I am trying to write some data in the socket after specific time interval. I have two threads, one thread maintaining the TCP connection, and another thread generating data.

The data generating therad generates data, and writes it to a shared memory. The server threadreads data from the shared memory, and sends it to the client.

But, when the data generating thread becomes slow, when a lot of calculations involved, the server thread gets a EWOULDBLOCK error when trying to write to the client. But, surprisingly, from the client side, there is no such error.

If I am not wrong, EWOULDBLOCK error is returned when server is faster than client and the socket buffer is not completely read before it gets written again. But, here the case is totally opposite.

Can it be because the server therad is kept on sleep till the data generation thread completes( data thread has a higher priority).

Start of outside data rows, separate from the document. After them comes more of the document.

## gaseous RhO2, name: rhodium dioxide
ωB97M-V//ωB97X-D3(BJ) results
Rh 5s weight in the excess-electron MO of the relaxed anion: 40 %
Rh 4d weight in the excess-electron MO of the relaxed anion: 35 %
O 2p weight in the excess-electron MO of the relaxed anion: 22 %
root-mean-square radius of the excess electron's orbital at the optimized anion geometry: 1.6 Å

## gaseous RhMe, name: methylrhodium
ωB97M-V//ωB97X-D3(BJ) results
Rh 5s weight in the excess-electron MO of the relaxed anion: 69 %
Rh 4d weight in the excess-electron MO of the relaxed anion: 25 %
root-mean-square radius of the excess electron's orbital at the optimized anion geometry: 2.2 Å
| Compound | Space group | System | Functional | Result | observed |
|---|---|---|---|---|---|
| cubic Co (cobalt metal) | Fm-3m, no. 225 | (111) facet, 10.0 Å film | PET-OMat-S (machine-learned potential) | specific surface energy 2.07 J/m² | Co (Fm-3m): mean surface energy 2.282 J/m² (high temperature, near melting point) |
| tetragonal ordered ZnS0.5Se0.25Te0.25 | I-4, no. 82 | - | HSE06 | lattice constant a 5.679 Å; length of lattice vector c 11.31 Å | - |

Can somebody explain what might be happening here?

1

1 Answers

14
votes

EWOULDBLOCK is returned when you are using a non-blocking socket and there is not enough space in the kernel's outgoing-data-buffer for that socket to hold any of the data you want to send. That could happen if the client is reading too slowly, but it could also happen (even with a fast client) if the server tries to send a large amount of data at once; for example, if your calculation thread spend a long time calculating data, and then at the end of the calculation suddenly passed over 300,000 bytes of data at once, your server thread might do something like this:

  1. See that some data is available in the shared-memory area, time to start sending it!
  2. Call send() with len=300000. send() absorbs as much of that data as it can fit into the kernel's outgoing-socket-data-buffer (e.g. 131,072 bytes) and returns 131072 to indicate what it has done.
  3. Now your server thread sees that it still has 168928 bytes of data left to send, so it calls send() again with len=168928. At this point, the kernel's outgoing-socket-data-buffer is still completely full (because there has been no chance to send any packets yet), so send() returns EWOULDBLOCK.

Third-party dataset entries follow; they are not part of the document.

Simulation summary

Formula  Symmetry  Case  Theory  Remark  Result
Ru (0001), bare  -  inhibitor layer of HCOOH (bound by HCOOH → CHO2* + ½ H2), simulation cell cross-section 1.57 nm²  rev-vdW-DF2//r2SCAN+rVV10  r2SCAN+rVV10 missed its lab check on layers' densities and losses  reaction energy per added molecule (from 0 to 0.6 per nm²) -1.30 eV; reaction energy per added molecule (from 0.6 to 1.3 per nm²) -1.37 eV; reaction energy per added molecule (from 1.3 to 2.5 per nm²) -1.43 eV; reaction energy per added molecule (from 2.5 to 3.2 per nm²) -1.38 eV; reaction energy per added molecule (from 3.2 to 4.4 per nm²) -1.39 eV; reaction energy per added molecule (from 4.4 to 5.1 per nm²) -1.47 eV
cubic RuAl (ruthenium aluminide)  #221  free-standing 2.95 nm thick (110) film, thickness: 14 atomic layers, top-side adsorbate: ordered H at 7.9 atoms/nm², temperature: 300 K, transport direction: [11̄0]  r²SCAN  not checked against measurements; a slightly lower magnetic state may exist; for the clean film: magnetic here, unlike the bulk, perhaps spuriously; for the clean film: functionals differ widely on its moments  ratio to the clean film's ballistic conductance (along the same crystal direction) 0.931
alpha-quartz silicon dioxide  -  Si-site Sc (ScSi), charge 0, spin 1/2, about C1 symmetry, nucleus: Si with 4 O at 1.60 to 1.63 Å, 3.47 Å from the atom with the most spin  PBEsol on HSE06 geometries  HSE06, which gave the structure, may spread the hole too far; the isotropic part lacks core polarization  isotropic ²⁹Si hyperfine coupling a 3.45 MHz; axial ²⁹Si hyperfine coupling b (A∥ = a + 2b) -0.40 MHz
cubic InAs (indium(III) arsenide)  #216  Si on As's site at the coherent twin boundary on (111), rotational twin, charge state -1  r²SCAN  not checked against measurements  segregation energy (on the site nearest the fault plane, negative if bound, from the side of the polar fault on which the guest's energy is lower) 0.024 eV; segregation energy (on the lowest site near the fault, negative if bound, from the side of the polar fault on which the guest's energy is lower) 0.007 eV
amorphous MoO3 with 4.1 OH per nm² (a model of molybdenum's native oxide) versus amorphous SiO2 with 4.1 OH per nm²  -  initial uptake of dichlorobis(cyclopentadienyl)hafnium with no inhibitor, precursor at 10 Pa  transition-state theory on HSE06-D3(BJ)//r2SCAN+rVV10 (no better than guessing on published processes)  r2SCAN+rVV10 missed its lab check on sticking probabilities; first steps on ideal surfaces, not a film's selectivity; one patch of a glass that a learned potential made; the reference surface relaxed to a lower form; the slab has a lower form; this approach missed its lab check on selectivity; uptake on SiO2 may be too low; uptake on oxidised Mo is rough  log10 of the uptake rate on oxidised Mo over that on SiO2 (250 °C) 2.8; log10 of the uptake rate on oxidised Mo over that on SiO2 (350 °C) 3.1
Cu (111), bare  -  reaction Hf(NMe2)4 → C8H23HfN4* + H* (by C-H scission; Hf(NMe2)4 = tetrakis(dimethylamido)hafnium) at a full inhibitor layer of diethyl sulfide (bound by Et2S → C4H9S* + ½ H2; 2.7 per nm²), less one molecule per cell,, 1.48 nm² slab cell, gas phase at 10 Pa  transition-state theory on optB88-vdW//r2SCAN+rVV10  not checked against measurements; assumes that the H is carried off; with estimated vibrations  log10 of the net rate per site in s⁻¹, ignoring competing reactions (150 °C) -6.3; log10 of the net rate per site in s⁻¹, ignoring competing reactions (250 °C) -6.1; log10 of the net rate per site in s⁻¹, ignoring competing reactions (350 °C) -6.0
oxygen interstitial in a-InGaZnO₄  -  at a site where it rests at charge 0 as a peroxide ion, with O bonded to Ga at 1.86 Å, and O bonded to Zn at 2.01 Å, In at 2.15 Å, Fermi level at the conduction band minimum, against ½O2  HISS  a learned potential made the glass; not checked against measurements, and a related check on crystals missed; one site in one model  formation energy (charge 0) 0.63 eV; formation energy (charge -2) -1.97 eV
reaction 3 Mo(N(CH3)2)4(g) + SiH3CH3(g) → Mo3Si(s) + 12 CH3NCH2(g) + 7 H2(g) + CH4(g)  -  -  ωB97M-V with measured sublimation enthalpies and rev-vdW-DF2's formation energy of the solid  this method missed its lab check  reaction enthalpy at 298 K 4.07 eV
cubic gallium(III) arsenide  -  Ga-site Pb (PbGa), charge state +1, free-carrier scattering neglected, defect concentration 1 × 10²⁰ cm⁻³  HSE06 (partly with r2SCAN force constants) + T-matrix and Boltzmann transport  the same calculation in r2SCAN missed its lab check on dopants that give free carriers; the defect's scattering is probably a little low; from a small supercell, whose images affect the defect strongly  lattice thermal conductivity at 300 K (with only the defect's force-constant change) 40.3 W/(m K)
unsupported (001) nanosheet comprising 8 cationic layers of orthorhombic Pca21-HfO₂  -  polar axis along c, 1×2 supercell, 1 O²⁻ transferred from the negative to the positive surface per 52 Å²  r2SCAN+rVV10  the same calculation in HSE06 missed its lab check; the k-mesh can miss a band edge  ionisation energy (from the bulk band edge, polarization's positive face) 7.67 eV; ionisation energy (from the bulk band edge, polarization's negative face) 7.67 eV
splitting of chemisorbed CH₂OH into adsorbed CHOH and a hydrogen adatom on Al-terminated Al₃Ti(110)  -  -  harmonic transition-state theory on rev-vdW-DF2  this method missed its lab check on barriers  log10 of the forward rate constant in s⁻¹ (200 °C) 3.7; log10 of the forward rate constant in s⁻¹ (300 °C) 5.3; log10 of the forward rate constant in s⁻¹ (400 °C) 6.4; log10 of the backward rate constant in s⁻¹ (300 °C, per site at unit coverages) 10.3
reaction W((CH3)3CN)2(CH3NCH2)(N(CH3)2)* → W((CH3)3CN)2(N(CH3)2)* + CH3NCH2* on W(110)  -  -  rev-vdW-DF2  the barrier may be too low, as DFT didn't follow the whole path; an earlier saddle may be higher  W-C distance in the transition state (breaking bond) 3.21 Å; magnitude of the transition state's imaginary frequency (rigid slab) 273 cm-1; net Bader charge on the adsorbate in the transition state -1.76 e; zero-point correction to the forward barrier -0.05 eV
elementary step RhCl(PF₃)* + * → Rh(PF₃)* + Cl* on Rh(211)  -  -  rev-vdW-DF2  this method missed its lab check  activation barrier from the adsorbed reactant 0.01 eV
gas-phase formation of SiH₃NHNH₂ and HN(CH₃)₂ from SiH₃N(CH₃)₂ and N₂H₄ by protonolysis  -  -  ωB97M-V//ωB97X-D3(BJ)  this method missed its lab check on activation energies  activation enthalpy at 298 K (from separated reactants, singlet path) 92.5 kJ/mol
NH₃ + Si(NH₂)₃(NHSiH₃) → SiH₃(NH₂) + Si(NH₂)₄ (in water)  -  undissociated species, c = 1 mol/L, pure H2O as implicit solvent only  DLPNO-CCSD(T)/CBS//B3LYP-D4 plus ωB97M-V/SMD solvation  checked against only a few measurements  Gibbs energy of reaction at 25 °C 12.3 kJ/mol
N-terminated rock-salt TiN(111) / Al-terminated θ-CuAl2(110) junction  -  bottom layer named first, 19:7 surface-cell coincidence, residual strain ≤ 1.4%, close-packed rows at 10° to those of the preceding crystal  r²SCAN  an idealized interface; a layer is distorted or partly rebuilt; a lower structure may exist  interlayer spacing (between the lower TiN and the upper CuAl2) 1.13 Å; shortest N-Al distance (between the lower TiN and the upper CuAl2) 1.89 Å; shortest N-Cu distance (between the lower TiN and the upper CuAl2) 2.97 Å; shortest Ti-Al distance (between the lower TiN and the upper CuAl2) 2.73 Å; shortest Ti-Cu distance (between the lower TiN and the upper CuAl2) 3.86 Å
electron-attachment-induced fragmentation of vapor-phase SF₅ into SF₄⁻ and neutral F  -  -  CCSD(T)//ωB97X-D3(BJ)  not checked against measurements  thermochemical threshold energy at 0 K 0.14 eV
sapphire (aluminium oxide)  -  Al-site C (CAl), charge +3, spin 1, about C1 symmetry, nucleus: Al with 6 O at 1.83 to 1.99 Å, 1.88 Å from the atom with the most spin  HSE  the isotropic part lacks core polarization  isotropic ²⁷Al hyperfine coupling a -12.7 MHz; axial ²⁷Al hyperfine coupling b (A∥ = a + 2b) 0.62 MHz
wurtzite BeO  P63mc  vacancy of O, charge 0, atom: Be with 3 O at 1.65 to 1.66 Å, 1.6 Å from the defect  HSE06 ΔSCF on r2SCAN geometries  such values missed their lab check, which had only other elements  core-level Be 1s binding-energy shift (relative to the perfect crystal) -0.48 eV
gas-phase dissociative electron attachment e⁻ + GaMe2(OCH2CF3) → GaMe(OCH2CF3) + CH3⁻  -  -  B2GP-PLYP-D3(BJ)//ωB97X-D3(BJ)  not checked against measurements  thermochemical threshold energy at 0 K 3.23 eV
H₃O⁺-assisted aqueous reaction of HF with the low-k SiOCH model cluster Si(OH)₃-CH₃ that breaks the Si–C bond  -  3 further explicit waters, etchant at 1 mol/L, its parts already together, an alternative to the lowest path found, dissociative path  DLPNO-CCSD(T)/CBS//B3LYP-D4 plus ωB97M-V/SMD solvation  this method missed its lab check  Gibbs energy barrier at 25 °C (largest rise from the reactants or any minimum reached first) 172.3 kJ/mol
unsupported 4-cation-layer ZrO₂ (001) slab cleaved from the centrosymmetric orthorhombic Pbcn phase  -  Miller indices referred to a 5.0 × 5.6 × 5.2 Å cell, clean surface  r2SCAN+rVV10  not checked against measurements; the Pbcn crystal isn't quite a minimum; the film left that phase as it relaxed, and what it became depends on the search  mean bond length of O bound to 2 cations (at the surface) 2.04 Å; mean Bader charge of O bound to 2 cations (at the surface) -1.29 e; mean bond length of O bound to 3 cations (at the surface) 2.10 Å; mean Bader charge of O bound to 3 cations (at the surface) -1.33 e
H₃PO₄-assisted hydrolysis of the Ge–Si bond in the SiGe cluster model Ge(SiH₃)(OH)₂-SiH₃ in aqueous solution  -  3 additional explicit water molecules, 1 M etchant, direct pathway without adduct formation  ωB97M-V/C-PCM//B3LYP-D4  this method missed its lab check; the change with temperature is unreliable; a lower path may exist; ωB97M-V's barriers for Ge and SiGe are far above those from measured etch rates  log10 of the Eyring rate per bond in s⁻¹ (80 °C, 1 mol/L of etchant) -17.6; log10 of the Eyring rate per bond in s⁻¹ (160 °C, 1 mol/L of etchant) -14.1
CH2CH2CHC adsorbed on Ir(211)  -  -  r2SCAN+rVV10//rev-vdW-DF2  the same calculation in rev-vdW-DF2 missed its lab check  formation energy (against CH4(g) and H2(g)) 2.82 eV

In general, as long as you are using non-blocking sockets, EWOULDBLOCK is something your code will need to handle. The way I usually handle it is:

  1. Wait inside select() (or poll() or etc) until the socket returns ready-for-write
  2. When the select()/poll() indicates that the socket is ready-for-write, call send() on the socket until you've sent all the available data, OR until send() returned EWOULDBLOCK (whichever comes first).
  3. If you got EWOULDBLOCK in step 2, goto 1.

That way your send-thread will always feed the outgoing data to the kernel as fast as possible, but no faster -- i.e. you don't waste any CPU do busy-looping, but you also don't waste time by inserting any unnecessary delays into the process.